Please keep to the lines below from the one with "modulus 168 GPa |" through the one with "level 2.08 eV |", and restate them word for word, ends included.

== Data for this task

DFT results

Q: What does derived from G₀W₀@r2SCAN (with r2SCAN's spin-orbit coupling added) give for cubic PtTl2Cl6 (Fm-3m)?
A: The computed absolute difference between the G0W0+SOC band gap and 1.7 eV is 1.79 eV.

Task: estimate the derived from G₀W₀@r2SCAN (with r2SCAN's spin-orbit coupling added) result for orthorhombic SnCdAsP (I212121).
Answer: computed absolute difference between the G0W0+SOC band gap and 1.7 eV 1.07 eV

Task: estimate the derived from G₀W₀@r2SCAN (with r2SCAN's spin-orbit coupling added) result for tetragonal Sn2CdMgP4 (I-4).
Answer: computed absolute difference between the G0W0+SOC band gap and 1.7 eV 0.02 eV

Q: What does derived from G₀W₀@r2SCAN (with r2SCAN's spin-orbit coupling added) give for hexagonal SnKSb (P63mc)?
A: The computed absolute difference between the G0W0+SOC band gap and 1.7 eV is 0.85 eV.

| Formula | Symmetry | System | Functional | Remark | Result |
|---|---|---|---|---|---|
| TbCdSn2 | P4/mmm | - | r²SCAN, with the LDA for the positron | - | positron lifetime in the perfect crystal 177 ps |
| Sr3PdGe3 | C2/m | - | r²SCAN+rVV10 | - | volume 26 Å³/atom |
| RuPS | P2_1/c | - | r²SCAN | - | magnetic moment 0.0 μB/atom |
| CsCaP | P4/nmm | - | HSE | - | computed band gap 2.4 eV |
| C16 Zr2Ni | - | (312) slab, nonmagnetic calculation | r²SCAN | - | surface energy 1.9 J/m2 |
| Li2ZrO3 | C2/m | (001) slab | r²SCAN | - | ionization potential 5.1 eV |
| Li2Mn4N3 | P2_1/c | - | r²SCAN | - | shear modulus 69 GPa; Young's modulus 168 GPa |
| CF-type CaAl2O4 | - | - | r²SCAN | - | hole self-trapping energy 0.73 eV; depth of the self-trapped hole's level 2.08 eV |
| CuSn2As3 | Cc | (110) slab | RPBE | - | surface energy 0.4 J/m2 |
| SrAgP | P6_3/mmc | - | r²SCAN | another defect is cheaper | energy of the cheapest swap of two unlike atoms 3.80 eV |
| CuGa2O4 | I41/amd | - | r²SCAN+rVV10 | - | volume 10 Å³/atom |
| Ca2AuSi3 | Fmmm | (111) slab | r²SCAN | - | work function 3.5 eV |
| HfVGe | P4/nmm | (111) slab | GGA-PBEsol | - | work function 4.4 eV |
| RbFeBP2O8(OH) | P2_1/c | - | r²SCAN+U | - | bulk modulus 42 GPa |
| Mn5Fe5Si6 | Amm2 | (010) slab, slab: large | learned potential, on a structure that it relaxed and DFT didn't | - | adsorption energy of O by a learned potential, on a structure that it relaxed and DFT didn't -0.40 eV |
| Tb2NiBi4 | P-4m2 | - | r²SCAN+rVV10 | - | formation energy -0.6 eV/atom |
K3Cu3Th2S7 (Cmcm, orthorhombic) by DFT (PBE) -> lattice constant a 4.074 angstrom, unit cell dimension b 14.430 angstrom, lattice parameter c 24.729 angstrom
BaAg2SnS4 (I222) by RPBE -> lattice constant a 6.915 angstrom, unit cell dimension b 7.699 angstrom, lattice parameter c 8.423 angstrom; vs observed: a = 6.885, b = 7.122, c = 8.136 Å (single crystal, single-crystal X-ray diffraction, on the paper's own axes)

Simulation summary

With HISS, we obtain for the Mn₃Ga₂Al₂(1 0 0) surface in C2/m (8.1 Å thick) an electron work function of 4.64 eV. With HSE06, we obtain for a thin (001)-oriented layer of BaNiSi (ca. 8 Å thick, in the ordered crystal's own setting, outermost Si sites occupied by Pb) (remark: doubtful) an electron work function of 4.17 eV. Calculations on the Co₄PtNi₈(0 0 1) surface in C2/m (10.2 Å thick) with PBEsol yield an electron work function of 4.26 eV. With PBEsol, we obtain for the IrNi₃CuAl₅(1 1 0) surface in P4mm (8.2 Å thick) an electron work function of 4.85 eV. With r²SCAN, we obtain for the (110) surface of Mn2Fe3Pd3Ni2 in P4mm (3.8 Å film) (remark: not the ground state) an electron work function of 4.51 eV. With PBEsol, we obtain for the Ti₅NbCo₄(1 1 0) surface in P4/mmm (8.3 Å thick) an electron work function of 4.14 eV. Calculations on the (11-20) surface of Ti2In2N in R-3m (9.4 Å film) with HSE06 yield an electron work function of 3.62 eV. Calculations on the NiAu₄Ag(1 1 0) surface in P4/mmm (8.1 Å thick) with LDA yield an electron work function of 5.13 eV. Calculations on a thin (001)-oriented layer of CaPdIn₂ (~8 Å thick, outermost In replaced by Sn) with PBEsol yield an electron work function of 4.23 eV. Calculations on the Sc₄Ag₂ZnGa(112̄0) surface in R3̄m (9.5 Å thick) with PBEsol yield an electron work function of 3.77 eV. With HSE06, we obtain for the FeCoPt₄Ni₂(1 0 0) surface in I4/mmm (7.6 Å thick) (remark: doubtful) an electron work function of 4.69 eV. With LDA, we obtain for a thin (100)-oriented layer of RhAs (~11 Å thick, outermost As replaced by Sb) an electron work function of 4.73 eV.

Crystal, Symmetry, Case, Functional, Remark, Result
MoPt2Cu, "P4/mmm, tetragonal", "(110) slab, t_film = 7.8 Å", SOGGA, -, E_vac − E_F 4.95 eV
Ti2NbIn, P4/mmm, "(110) surface, 9.4 Å film", MS1, -, E_vac − E_F 4.38 eV
Fe3Co3Ni, I4mm, "(110) surface, 6.9 Å film", r2SCAN meta-GGA, -, mean nearest-neighbor separation 2.459 angstrom; film thickness t from the outermost nuclear positions 5.325 angstrom; shortest interatomic distance 2.435 angstrom
Zr6PtPd, "Pm-3, cubic", "Pd_Zr (q = 0), 32-atom supercell", r2SCAN meta-GGA, -, D(E) averaged from about 0.4 eV below to about 0.4 eV above E_F 0.982 states/eV per atom
Y3GeTe2, "C2/m, monoclinic", "(010) slab, t_film = 6.3 Å", DFT (PBEsol), -, E_vac − E_F 3.47 eV
FeCo4Al5, P4/mmm, -, DFT (PBEsol), without LO-TO splitting, highest optical phonon frequency at Γ 421 cm⁻¹
MgGa2O4 (magnesium gallate), "R3m, rhombohedral", -, DFT (PBEsol), -, largest normal-mode wavenumber at the simulation cell's Brillouin-zone center 697.4 cm⁻¹
Fe6Co, "R-3, rhombohedral", "(11-20) slab, t_film = 10.5 Å", DFT-LDA, doubtful: it includes the strain energy of another functional's geometry, surface energy σ 3.69 J/m²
First-principles data

amorphous HfO2 surface with F at an areal density of 6.7 atoms/nm², surface Hf atom (bonded to 5 O and F; 3.2 Å below the surface's top heavy atom; one of 2 alike) by r²SCAN+rVV10 (remark: one small patch, and a learned potential made the glass; the surface is metastable, as it has a lower form) -> shortest bond length Hf-O 2.01 Å, longest bond length Hf-O 2.20 Å, bond length Hf-F 2.09 Å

DFT results

Q: What does SevenNet-l3i5 (machine-learned potential) give for Cl substituting for S in MgZnS2 (P-4m2) (under +1.5% of biaxial strain in the (001) plane, 1 in 16)?
A: The substitution energy is 0.15 eV.

Task: estimate the r²SCAN+rVV10 result for a silver substitutional on molybdenum in molybdenum(VI) oxide-II (P21/m) (1 in 8) (remark: doubtful).
Answer: substitution energy 12.59 eV

Q: What does DFT (PBEsol) give for Al substituting for Fe (site 2 of 5) in Fe5Co2Ni (R3m) (1 in 20)?
A: The substitution energy is -1.25 eV.

Task: estimate the DFT (PBEsol) result for a platinum substitutional on gold in NiAu2 (I4/mmm) (1 in 18).
Answer: substitution energy 0.03 eV

Q: What does DFT (PBEsol) give for a hafnium substitutional on cobalt in B2 CoGa (Pm-3m) (1 in 16)?
A: The substitution energy is 1.23 eV.

Q: What does DFT (PBEsol) give for Au substituting for Pd in SrPdGe3 (I4mm) (1 in 5)?
A: The substitution energy is 0.72 eV.

Task: estimate the DFT (PBEsol) result for a germanium substitutional on gallium (site 1 of 3) in Sr2Pt3AuGa4 (C222) (1 in 12).
Answer: substitution energy 0.08 eV

Q: What does HSE06 hybrid DFT give for a phosphorus substitutional on selenium (6-fold site) in Ba3MgY3Se8 (R-3m) (1 in 16)?
A: The substitution energy is 0.66 eV.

Calculated properties

β-K3AlF6 (space group I4/m)
functional: PBEsol
atomic volume: 15.2 A^3/atom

[rVV10] SnCdS2 [Pmmm, #47]: density of states within about 0.2 eV of the Fermi level = 0.177 states/eV per atom, mean Fermi velocity = 7.094 10⁵ m/s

Simulation summary

formula; symmetry; case; functional; remark; result
cobalt metal; Fm-3m, cubic; nitrogen interstitial, FM, p_NH3 = p_H2 = 1 bar, compound phases excluded; PBEsol on rescaled RPBE geometries; "the same calculation in RPBE missed its lab check on heats of solution; beyond the dilute limit, so only a formal value"; log10 of the solubility in N atoms per host atom (800 °C) -1.5
Lu-doped wurtzite Al0.67Sc0.33N with Lu on 8.33% of cation sites; -; fully relaxed, single Al28Sc16Lu4N48 SQS, single domain; r²SCAN; the same calculation in r2SCAN+rVV10 missed its lab check; "piezoelectric constant d33 26.3 pm/V; piezoelectric constant d31 -9.7 pm/V; piezoelectric constant d15 -2.3 pm/V; piezoelectric constant d33,f of a clamped film (along c) 13.17 pm/V"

Computed values

compound; symmetry; functional; permittivity at 633 nm (ε1); permittivity at 633 nm (ε2)
VRh4Pt; Cmmm; DFT-r2SCAN; -27; 46
InY2; P63/mmc; DFT-r2SCAN; 0.26; 15
CuPt4La2Si3; P-4m2; DFT-r2SCAN; 0.44; 14
BaSr2In3; P4/mmm; DFT-r2SCAN; -6.5; 13
GaFe3N; R-3m; DFT-r2SCAN; 4.3; 18
Sc4GeSe3; Cmmm; DFT-r2SCAN; 6.1; 8.1
AuCu2Pt; P4/mmm; DFT-r2SCAN; -11; 19
FeV3; P4/mmm; DFT-r2SCAN; -1.4; 26
Al11Ca; I41/amd; DFT-r2SCAN; -41; 24
Ti2RhGa2; P4/mbm; DFT-r2SCAN; 7.7; 29
Sr2Pd2Ga3; C2/m; DFT-r2SCAN; -3.7; 14
Hf2ZrRu; P4/mmm; DFT-r2SCAN; 1.1; 23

First-principles data

SCAN+rVV10 predicts that Pb substituting for Ga in Zr4GaAl (space group P4/mcc) (1 in 4) has an electronic density of states near the Fermi level (within about 0.4 eV) of 0.991 states/eV per atom.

First-principles data

Calculations on Al4CuCo5 in P4/mmm with rVV10 yield a volume of 11.6 Å³/atom. With OFR2, we obtain for IrTiGe in P-6m2 a volume of 14.8 Å³/atom.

| Formula | Symmetry | System | Functional | Remark | Electron affinity [eV] |
|---|---|---|---|---|---|
| rhombohedral KIrS2 | No. 166 | (11-20) facet, 7.4 Å film | HSEsol | - | 2.82 |
| monoclinic Si (silicon) | No. 12 | (010) facet, 7.7 Å film, hydrogen-capped | rVV10 | - | 3.29 |
| tetragonal CuAlSe2 (copper aluminum diselenide) | No. 84 | (101) facet, 12.5 Å film | r2SCAN | - | 3.49 |
| Ca2ZrO4 | Pbam | (010) surface, 4.9 Å film | WC | - | 0.96 |
| cubic Cs2KIrF6 | No. 225 | (110) facet, 12.8 Å film | WC | - | 1.71 |
| cubic RaTe (radium telluride) | No. 225 | (110) facet, 12.6 Å film | SCAN+rVV10 | - | 2.29 |
| TaS2H | R3m | sheet, 1 layer | HSE06+D3 | - | 3.82 |
| CuBSSe | Cc | (010) surface, 3.6 Å film | BEEF-vdW | - | 4.03 |
| orthorhombic Sc2S2BrI | No. 25 | isolated sheet, 2 layers | TASK | doubtful | 3.99 |
| hexagonal SnZnSeTe | No. 186 | isolated sheet, 2 layers | HSE06 | doubtful | 5.44 |
| cubic SrCaSi | No. 216 | (110) facet, 10.4 Å film | HSE12s | - | 2.59 |
| orthorhombic inverse perovskite Sr3SiO | - | (100) facet, 7.1 Å film | r2SCAN | - | 1.67 |
| cubic K3CrH6 | No. 225 | (110) facet, 5.9 Å film | HSE06 | - | 1.24 |
| MgAuP | P3m1 | (11-20) surface, 10.3 Å film | vdW-DF3-opt1 | - | 4.74 |
| Ca2PbBr6 | - | Cl substituting for Br (next to 1 Ca and 2 Pb) in a sheet, 1 in 18 | r2SCAN+rVV10 | - | 3.36 |
| tetragonal KLiCrO4 | No. 82 | (100) facet, 13.8 Å film | HSE06 | - | 3.18 |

Simulation summary

PET-OMat-S (machine-learned potential) gives Au4NBr (P-43m, no. 215) a lowest zone-centre optic mode frequency (negative when imaginary) of 23.89 cm-1.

====

Exercise response -
| Li2Mn4N3 | P2_1/c | - | r²SCAN | - | shear modulus 69 GPa; Young's modulus 168 GPa |
| CF-type CaAl2O4 | - | - | r²SCAN | - | hole self-trapping energy 0.73 eV; depth of the self-trapped hole's level 2.08 eV |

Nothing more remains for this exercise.